Code

There is freedom to roam in Scotland, but Straiton is farming country first and foremost, so don’t forget the basics. But read on to find out some more interesting things:

  • why do farmers get so annoyed if you disturb ewes during lambing?
  • what’s scarier, a bull or a cow?

If you are unsure about any of the basic rules, check here for advice on the Scottish outdoor access code, or download your copy here.

And here are some things you might not know.

LambingSeason_Photo Scotland for the Senses

Lambing Season

You probably know that when the ewes are giving birth (about three weeks usually during April), you must not take dogs into the lambing fields: but please do not jog, mountain bike, or even walk through these fields without dogs, if you can possibly avoid it.

Why? It’s not because you will cause the ewes to miscarry.
It is because if they are disturbed they may run off and desert their lamb.

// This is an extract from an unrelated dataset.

Q: What does LAK on r²SCAN geometries give for a Zn atom (bonded to 4 O; 3.60 Å from the defect) at an O vacancy holding one H (charge +1; as H on metal; the missing O was bonded to 1 Ga and 3 Zn; nearest metals Ga at 1.7 Å, Zn at 2.0 Å, Zn at 2.3 Å, Zn at 2.6 Å and Ga at 3.8 Å) in a-InGaZnO4 (low density, 4.75 g/cc) (remark: such values missed their lab check; a learned potential made the glass)?
A: The ⁶⁷Zn quadrupole coupling constant (C_Q) is 24.4 MHz.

Then the lamb may well die: it is hard to get a lamb adopted by another ewe, or to hand-rear it, and it doesn’t always work! Plus it’s a lot of extra work for the farmer who has plenty to do already. So if you can, during lambing, please look from one of the many tracks and small roads. Thank-you!

cows on Genoch Inner Hill

Cattle

You might feel you want to avoid going anywhere near a bull, and that’s quite sensible, although none of the bulls put into the fields around Straiton are aggressive ones. But you should probably be even more careful about cows with young calves. This is especially true if you have a dog, or if you are with children: the cows don’t identify children as young and can see them as being a threat just like a dog.

Just take care and you’ll have a great time!